== Work request ==
In the text on the Egi transmission network, how much power was transferred to the Rivers State Generation Plant at Omoku to reduce load shedding?

== Exercise text ==
The interconnected electric power network (ETDN) present various challenges to Total Exploration and Production Nigeria Limited, the operator of the power station, these problems are due to inherent nature of power system through planning, construction, operation and control. One of these challenges is transient stability or voltage stability. The Transient instability in Egi transmission network is caused by a number of factors which ranges from atmospheric phenomenon like lightening, solar fares, geomagnetic interference, sudden addition of inductive load, switching load ON and OFF, switching of power lines especially during repairs, interruption of fault current by breakers etc. The instability in the power network had led to the collapse of the feeders of Egi Gas Turbine on several occasions [1] [2].

Steady and efficient electricity supply from TEPNG resulted in massive industrialization within the Egi communities, as more welding shops, salon shops, grinding shops and businesses are evolving everyday which translates to more inductive load on the network, the resultant effect is that by 2007, the network could no longer be synchronized. This led to voltage instability in the system which results to constant load shedding and delivering of poor power supply to the communities [2]. Generally, transient instability is a major challenge in power system operation and control. At present, feeders 1 and 2 have just been reinstalled into operation which collapsed as a result of instability in the network. In order to reduce the frequency and duration of load shedding, a total of 3 MW was formally transferred to the Rivers State Generation Plant at Omoku. It is on this basis that the following problems were identified:

1) Complete collapse of feeder 1 and 2 of Egi Gas Turbines as a result of instability in the network.

2) Continuous addition of inductive load on the system by establishment of welding and fabrication workshops, wood sawing workshops, grinding shops and palm/kernel mills resulting to instability in the network.

3) Increasing demand of power for domestic use due to influx of population and expansion of the communities by building new houses which add more load to the network causing system instability.

== The data ==
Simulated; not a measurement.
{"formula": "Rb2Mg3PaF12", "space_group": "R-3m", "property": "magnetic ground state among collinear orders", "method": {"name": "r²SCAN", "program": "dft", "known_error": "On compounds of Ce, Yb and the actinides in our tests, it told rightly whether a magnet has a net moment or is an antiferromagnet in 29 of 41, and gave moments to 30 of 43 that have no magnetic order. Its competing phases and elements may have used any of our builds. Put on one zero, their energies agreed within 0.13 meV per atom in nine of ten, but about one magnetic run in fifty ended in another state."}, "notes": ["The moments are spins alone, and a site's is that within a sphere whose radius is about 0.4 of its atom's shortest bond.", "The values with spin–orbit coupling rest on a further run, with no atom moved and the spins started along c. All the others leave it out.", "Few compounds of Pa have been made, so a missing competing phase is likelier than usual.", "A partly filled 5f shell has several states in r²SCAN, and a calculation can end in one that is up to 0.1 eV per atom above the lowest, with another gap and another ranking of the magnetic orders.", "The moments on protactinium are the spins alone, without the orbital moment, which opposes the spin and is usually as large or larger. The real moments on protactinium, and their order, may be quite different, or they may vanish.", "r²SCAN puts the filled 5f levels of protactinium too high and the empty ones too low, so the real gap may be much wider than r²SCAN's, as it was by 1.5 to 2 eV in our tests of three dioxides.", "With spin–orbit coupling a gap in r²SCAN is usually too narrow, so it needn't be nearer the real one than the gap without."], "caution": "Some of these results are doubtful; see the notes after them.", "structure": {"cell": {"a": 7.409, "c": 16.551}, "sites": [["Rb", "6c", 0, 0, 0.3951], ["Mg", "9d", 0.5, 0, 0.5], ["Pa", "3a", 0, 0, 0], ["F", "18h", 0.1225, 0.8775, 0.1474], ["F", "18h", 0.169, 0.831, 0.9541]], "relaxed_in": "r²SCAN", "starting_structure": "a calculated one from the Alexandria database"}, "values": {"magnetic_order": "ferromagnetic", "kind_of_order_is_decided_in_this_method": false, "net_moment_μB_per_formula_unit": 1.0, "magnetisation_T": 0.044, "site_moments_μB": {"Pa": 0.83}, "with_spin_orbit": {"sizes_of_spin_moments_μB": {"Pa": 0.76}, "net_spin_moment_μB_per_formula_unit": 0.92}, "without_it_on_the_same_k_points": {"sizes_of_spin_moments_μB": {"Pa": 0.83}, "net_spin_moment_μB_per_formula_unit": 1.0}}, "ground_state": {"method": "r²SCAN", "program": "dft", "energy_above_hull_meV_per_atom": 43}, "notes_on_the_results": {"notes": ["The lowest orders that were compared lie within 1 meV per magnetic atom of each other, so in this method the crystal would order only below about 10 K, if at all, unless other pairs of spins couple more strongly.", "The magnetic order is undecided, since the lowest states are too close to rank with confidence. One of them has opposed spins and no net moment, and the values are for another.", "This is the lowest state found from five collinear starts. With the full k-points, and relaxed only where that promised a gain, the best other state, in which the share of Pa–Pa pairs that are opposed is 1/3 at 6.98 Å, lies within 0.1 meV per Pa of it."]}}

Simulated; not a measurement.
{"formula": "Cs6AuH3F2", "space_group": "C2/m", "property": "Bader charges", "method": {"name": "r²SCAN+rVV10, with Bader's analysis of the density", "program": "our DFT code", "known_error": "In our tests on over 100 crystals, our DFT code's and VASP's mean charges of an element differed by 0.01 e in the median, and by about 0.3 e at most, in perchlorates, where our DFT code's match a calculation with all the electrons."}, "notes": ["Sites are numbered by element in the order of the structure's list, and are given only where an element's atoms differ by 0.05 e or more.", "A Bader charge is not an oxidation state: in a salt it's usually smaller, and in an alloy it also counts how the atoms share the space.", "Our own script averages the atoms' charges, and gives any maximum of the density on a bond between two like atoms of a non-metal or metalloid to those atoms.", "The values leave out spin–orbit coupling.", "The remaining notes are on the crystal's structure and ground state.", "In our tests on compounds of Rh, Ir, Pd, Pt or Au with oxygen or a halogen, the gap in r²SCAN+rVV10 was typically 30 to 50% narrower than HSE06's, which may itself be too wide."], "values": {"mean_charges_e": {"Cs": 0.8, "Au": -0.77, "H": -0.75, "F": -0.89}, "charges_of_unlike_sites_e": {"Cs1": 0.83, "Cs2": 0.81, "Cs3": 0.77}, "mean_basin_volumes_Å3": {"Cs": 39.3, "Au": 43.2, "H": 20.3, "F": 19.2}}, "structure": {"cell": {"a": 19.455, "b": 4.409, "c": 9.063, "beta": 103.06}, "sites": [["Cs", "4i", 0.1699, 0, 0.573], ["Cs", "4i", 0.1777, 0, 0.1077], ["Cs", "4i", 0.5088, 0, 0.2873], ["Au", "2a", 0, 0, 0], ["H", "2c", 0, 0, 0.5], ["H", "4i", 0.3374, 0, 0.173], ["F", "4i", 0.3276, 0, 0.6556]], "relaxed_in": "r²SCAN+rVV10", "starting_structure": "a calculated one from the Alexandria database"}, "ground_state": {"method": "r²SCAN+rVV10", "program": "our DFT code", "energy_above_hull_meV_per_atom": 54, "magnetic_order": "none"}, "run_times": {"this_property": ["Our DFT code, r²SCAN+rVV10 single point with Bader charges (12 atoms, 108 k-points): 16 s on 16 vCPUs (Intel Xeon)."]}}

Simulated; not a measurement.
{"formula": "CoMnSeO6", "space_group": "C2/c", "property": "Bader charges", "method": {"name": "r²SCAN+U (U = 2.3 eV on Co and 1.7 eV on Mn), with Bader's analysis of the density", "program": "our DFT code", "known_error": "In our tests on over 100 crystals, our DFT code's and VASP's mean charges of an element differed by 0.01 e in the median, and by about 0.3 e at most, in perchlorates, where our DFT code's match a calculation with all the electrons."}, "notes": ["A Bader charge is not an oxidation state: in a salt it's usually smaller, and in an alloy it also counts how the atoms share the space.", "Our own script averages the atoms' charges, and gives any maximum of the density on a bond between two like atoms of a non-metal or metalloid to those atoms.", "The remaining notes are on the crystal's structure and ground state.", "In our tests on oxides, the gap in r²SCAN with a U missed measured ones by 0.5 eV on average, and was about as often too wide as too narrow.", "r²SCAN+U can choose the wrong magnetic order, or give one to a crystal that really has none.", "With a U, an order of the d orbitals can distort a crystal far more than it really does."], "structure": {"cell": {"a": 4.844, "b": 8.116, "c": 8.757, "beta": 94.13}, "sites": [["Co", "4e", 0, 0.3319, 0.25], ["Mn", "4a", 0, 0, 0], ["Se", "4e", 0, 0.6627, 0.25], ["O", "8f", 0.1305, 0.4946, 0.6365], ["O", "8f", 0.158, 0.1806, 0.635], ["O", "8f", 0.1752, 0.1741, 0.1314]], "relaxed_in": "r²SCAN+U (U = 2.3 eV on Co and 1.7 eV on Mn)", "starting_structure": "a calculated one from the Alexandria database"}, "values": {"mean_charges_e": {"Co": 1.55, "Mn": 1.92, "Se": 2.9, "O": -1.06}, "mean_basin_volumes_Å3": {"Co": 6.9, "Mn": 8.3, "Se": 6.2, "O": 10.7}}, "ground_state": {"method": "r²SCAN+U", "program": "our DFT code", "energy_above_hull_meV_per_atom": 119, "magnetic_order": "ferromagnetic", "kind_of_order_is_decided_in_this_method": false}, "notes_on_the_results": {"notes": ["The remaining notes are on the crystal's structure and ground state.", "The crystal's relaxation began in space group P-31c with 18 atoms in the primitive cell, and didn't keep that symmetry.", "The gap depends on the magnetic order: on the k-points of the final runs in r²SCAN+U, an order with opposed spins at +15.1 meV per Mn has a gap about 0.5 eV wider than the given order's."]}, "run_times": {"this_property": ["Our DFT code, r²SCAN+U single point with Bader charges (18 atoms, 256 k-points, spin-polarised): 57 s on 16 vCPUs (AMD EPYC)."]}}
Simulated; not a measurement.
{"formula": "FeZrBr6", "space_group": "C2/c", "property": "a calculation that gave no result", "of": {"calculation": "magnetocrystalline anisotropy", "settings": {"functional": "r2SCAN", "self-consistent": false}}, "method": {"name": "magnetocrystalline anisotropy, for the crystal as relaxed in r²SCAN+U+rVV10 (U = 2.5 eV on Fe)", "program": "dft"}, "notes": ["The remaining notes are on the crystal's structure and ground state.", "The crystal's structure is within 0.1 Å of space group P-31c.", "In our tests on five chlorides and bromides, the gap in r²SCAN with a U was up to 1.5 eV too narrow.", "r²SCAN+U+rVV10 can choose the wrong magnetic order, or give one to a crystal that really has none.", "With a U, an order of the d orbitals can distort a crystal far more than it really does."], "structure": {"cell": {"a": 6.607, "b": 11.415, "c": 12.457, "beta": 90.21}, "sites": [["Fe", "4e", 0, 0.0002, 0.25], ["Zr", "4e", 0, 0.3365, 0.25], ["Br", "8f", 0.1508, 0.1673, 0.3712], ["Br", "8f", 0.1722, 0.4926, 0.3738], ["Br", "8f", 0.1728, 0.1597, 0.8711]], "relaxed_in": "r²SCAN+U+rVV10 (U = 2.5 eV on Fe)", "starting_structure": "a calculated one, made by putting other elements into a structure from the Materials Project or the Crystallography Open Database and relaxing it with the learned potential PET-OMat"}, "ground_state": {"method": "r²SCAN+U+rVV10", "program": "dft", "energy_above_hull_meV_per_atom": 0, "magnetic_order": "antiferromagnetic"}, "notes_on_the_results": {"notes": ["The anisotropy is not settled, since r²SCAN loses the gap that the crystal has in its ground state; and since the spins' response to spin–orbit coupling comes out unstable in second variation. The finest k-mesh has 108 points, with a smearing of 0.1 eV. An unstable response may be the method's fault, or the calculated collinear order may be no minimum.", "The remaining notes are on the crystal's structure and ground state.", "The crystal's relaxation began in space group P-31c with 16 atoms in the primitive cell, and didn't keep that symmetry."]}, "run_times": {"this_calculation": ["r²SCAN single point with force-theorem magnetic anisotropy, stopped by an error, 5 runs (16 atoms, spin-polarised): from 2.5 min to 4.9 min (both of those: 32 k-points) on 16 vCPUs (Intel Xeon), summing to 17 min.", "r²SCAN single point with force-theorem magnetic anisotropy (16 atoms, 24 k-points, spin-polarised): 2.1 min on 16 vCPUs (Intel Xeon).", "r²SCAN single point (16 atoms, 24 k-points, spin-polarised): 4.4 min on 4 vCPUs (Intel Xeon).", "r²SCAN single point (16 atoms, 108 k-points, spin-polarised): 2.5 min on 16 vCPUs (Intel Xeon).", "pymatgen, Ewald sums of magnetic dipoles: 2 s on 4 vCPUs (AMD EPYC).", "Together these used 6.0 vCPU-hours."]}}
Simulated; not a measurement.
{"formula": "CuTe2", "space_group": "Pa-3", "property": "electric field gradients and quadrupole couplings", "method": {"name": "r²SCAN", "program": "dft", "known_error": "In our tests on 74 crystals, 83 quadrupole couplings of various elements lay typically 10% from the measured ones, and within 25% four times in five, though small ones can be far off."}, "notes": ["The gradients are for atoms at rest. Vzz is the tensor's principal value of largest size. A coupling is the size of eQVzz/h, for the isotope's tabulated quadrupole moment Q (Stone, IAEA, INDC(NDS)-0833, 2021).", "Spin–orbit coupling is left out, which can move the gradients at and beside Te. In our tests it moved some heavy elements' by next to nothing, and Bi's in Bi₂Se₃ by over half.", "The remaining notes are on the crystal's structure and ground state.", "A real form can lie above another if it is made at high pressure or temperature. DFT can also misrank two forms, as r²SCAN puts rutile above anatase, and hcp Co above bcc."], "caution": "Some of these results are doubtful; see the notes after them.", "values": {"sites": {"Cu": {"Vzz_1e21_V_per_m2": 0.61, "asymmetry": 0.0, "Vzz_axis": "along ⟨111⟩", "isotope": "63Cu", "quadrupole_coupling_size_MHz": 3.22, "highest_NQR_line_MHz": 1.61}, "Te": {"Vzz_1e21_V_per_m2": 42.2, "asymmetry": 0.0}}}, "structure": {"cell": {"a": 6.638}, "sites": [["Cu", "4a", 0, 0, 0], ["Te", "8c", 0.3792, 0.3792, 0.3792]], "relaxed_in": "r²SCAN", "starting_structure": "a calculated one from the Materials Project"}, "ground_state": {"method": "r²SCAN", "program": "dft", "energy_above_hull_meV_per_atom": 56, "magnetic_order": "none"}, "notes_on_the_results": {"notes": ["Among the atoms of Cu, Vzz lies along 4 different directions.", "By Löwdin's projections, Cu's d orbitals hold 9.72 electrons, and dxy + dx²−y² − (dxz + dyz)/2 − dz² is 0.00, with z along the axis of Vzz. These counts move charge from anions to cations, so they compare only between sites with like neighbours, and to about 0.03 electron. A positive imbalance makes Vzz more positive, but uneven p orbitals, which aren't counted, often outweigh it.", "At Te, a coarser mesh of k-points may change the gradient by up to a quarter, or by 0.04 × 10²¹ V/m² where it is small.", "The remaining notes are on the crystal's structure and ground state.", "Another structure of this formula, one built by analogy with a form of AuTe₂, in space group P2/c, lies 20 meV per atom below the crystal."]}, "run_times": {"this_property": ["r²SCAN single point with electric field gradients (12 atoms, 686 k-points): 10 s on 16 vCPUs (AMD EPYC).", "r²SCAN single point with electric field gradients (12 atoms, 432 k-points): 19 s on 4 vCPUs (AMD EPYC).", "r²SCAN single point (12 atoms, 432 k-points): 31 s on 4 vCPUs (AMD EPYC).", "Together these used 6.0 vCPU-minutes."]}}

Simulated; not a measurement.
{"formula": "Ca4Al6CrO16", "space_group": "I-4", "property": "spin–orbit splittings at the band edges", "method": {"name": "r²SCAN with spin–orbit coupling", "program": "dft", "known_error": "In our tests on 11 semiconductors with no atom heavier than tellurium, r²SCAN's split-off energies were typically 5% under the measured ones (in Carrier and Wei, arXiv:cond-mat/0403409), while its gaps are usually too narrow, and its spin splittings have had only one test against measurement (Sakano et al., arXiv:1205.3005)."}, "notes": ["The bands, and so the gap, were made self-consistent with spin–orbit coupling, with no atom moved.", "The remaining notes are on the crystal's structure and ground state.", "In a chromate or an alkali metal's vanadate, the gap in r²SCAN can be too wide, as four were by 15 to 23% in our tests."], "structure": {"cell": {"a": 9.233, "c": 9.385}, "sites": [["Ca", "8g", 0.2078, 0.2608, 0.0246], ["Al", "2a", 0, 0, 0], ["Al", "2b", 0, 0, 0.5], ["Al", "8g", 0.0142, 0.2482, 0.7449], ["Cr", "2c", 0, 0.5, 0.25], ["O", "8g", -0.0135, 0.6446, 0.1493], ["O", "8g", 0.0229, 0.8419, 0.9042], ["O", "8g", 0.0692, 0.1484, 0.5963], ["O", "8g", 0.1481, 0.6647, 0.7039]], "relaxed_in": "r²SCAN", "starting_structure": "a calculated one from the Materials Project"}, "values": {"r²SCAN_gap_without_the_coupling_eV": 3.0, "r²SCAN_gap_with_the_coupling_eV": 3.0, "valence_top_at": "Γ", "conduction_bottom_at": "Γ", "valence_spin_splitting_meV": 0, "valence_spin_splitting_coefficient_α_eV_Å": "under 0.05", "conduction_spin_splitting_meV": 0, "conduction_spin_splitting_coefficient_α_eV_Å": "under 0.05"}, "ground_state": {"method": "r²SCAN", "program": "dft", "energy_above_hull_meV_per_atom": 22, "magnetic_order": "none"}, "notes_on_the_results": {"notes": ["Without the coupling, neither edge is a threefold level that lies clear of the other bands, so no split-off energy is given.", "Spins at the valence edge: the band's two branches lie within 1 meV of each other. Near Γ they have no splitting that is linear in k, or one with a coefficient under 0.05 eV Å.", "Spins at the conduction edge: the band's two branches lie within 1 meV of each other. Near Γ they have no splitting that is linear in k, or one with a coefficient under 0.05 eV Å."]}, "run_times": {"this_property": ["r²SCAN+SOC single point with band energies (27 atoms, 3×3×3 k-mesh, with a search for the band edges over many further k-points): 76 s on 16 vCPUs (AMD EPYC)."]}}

== Solution for this problem ==
A total of 3 MW.